Jordan’s Bulls won six championships, going 6-0 in the NBA Finals. The run established Jordan as the greatest player who ever lived, and most also consider those Bulls the best team in league history.
While O’Neal’s Lakers remain the only team to have won three straight titles since Jordan’s Bulls and while they certainly would have given Chicago a run for its money, Shaq is simply wrong here.
First of all, no one was “easily” beating Jordan’s Bulls. They went 6-0 in the finals for a reason, ousting some very tough teams along the way.
Jordan and Scottie Pippen were the dynamic duo for the first three rings. Then, for the latter three, Dennis Rodman and Ron Harper joined them.

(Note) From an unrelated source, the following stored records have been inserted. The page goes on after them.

First-principles data

Pt3In (C2/m), neutral point defect V_Pt (site 3 of 3), 32-atom cell, Pt-rich growth conditions; r²SCAN; defect formation enthalpy ΔH_f 0.7 eV
fluorite-type uranium dinitride, point defect As_N, 1 of 32 replaced; GGA-PBEsol; calculated widest gap in the density of states around E_F 0.442 eV; calculated energy of the lowest unoccupied state relative to the highest occupied state 0.442 eV
Mg2ZnGa9 (P4/mmm), Sn substituting for Ga (site 3 of 4), 1 in 18; GGA-PBEsol; near-Fermi-level density of states (DOS, window half-width ≈ 0.4 eV) 0.358 states/eV per atom
SrTe3 (P-421m), (100) surface, 11.6 Å film; GGA-PBEsol; valence band maximum below the vacuum level 5.1 eV
Hf2SnS5Se (P3m1), point defect Te_Se, 1 of 4 replaced; r2SCAN+D3(BJ); a-axis length 3.662 angstrom; c-axis length 17.97 angstrom; ⟨d_NN⟩ (dopant site, 3-fold coordination) 2.859 angstrom; volume change per atom 1.236 %
Ge2Si13C (Cm), P substituting for Si (site 13 of 13), 1 in 39; HSE; calculated widest gap in the density of states around E_F 0.422 eV; calculated energy of the lowest unoccupied state relative to the highest occupied state 0.000 eV
Zr4AlAs(101) surface (P4/mcc), 6.3 Å thick layer; HISS; calculated band gap E_g 0.0 eV
YScPd (P31m), In substituting for Sc, 1 in 9; r2SCAN+SOC (remark: doubtful: it includes the strain energy of another functional's geometry); substitution energy -0.9 eV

It seems hard to envision any club beating that squad, period. Let alone doing it “easily.”
I will say that O’Neal does have a point about the frontcourt matchups. However, O’Neal and the Orlando Magic went up against Luc Longley and Bill Wennington in 1996, and in spite of Shaq averaging 27 points and 10.8 rebounds per game while shooting 64 percent from the floor, the Bulls swept the Magic. The series wasn’t even close.
Yes, Shaq’s Magic bested Chicago in the playoffs the year prior, but that was when Jordan came back at the tail end of the regular season (remember: he did not play at all in 1993-94 due to retirement) and clearly was not in his best shape. I find it difficult to believe that Orlando would have beaten the Bulls in ’95 if Jordan played the whole season.
So right away, Shaq’s logic is faulty. He already did do some damage against Longley and Wennington. And yet, his team got swept anyway.
We can definitely point to the early 2000s Lakers being better than those Magic teams, as they had a top-flight shooting guard by the name of Kobe Bryant. But O’Neal’s whole point is that Los Angeles would have topped Chicago because he would have dominated the paint.
Look: if you had to pick any teams to challenge the ’90s Bulls, the early 2000s Lakers would definitely be one of the finalists. Shaq was on another level at that point, and Bryant was a two-way stud.
But we are talking about the GOAT here. Do you think Jordan would have gone down “easily” to anyone in his championship years? Those Chicago clubs are widely considered the greatest ever for a reason. Jordan was just that good, and his fierce competitive nature was what drove the Bulls to win six titles in six finals appearances.
Shaq is a prideful guy, so it’s no surprise that he made such a statement. And I love the big fella. But he’s wrong.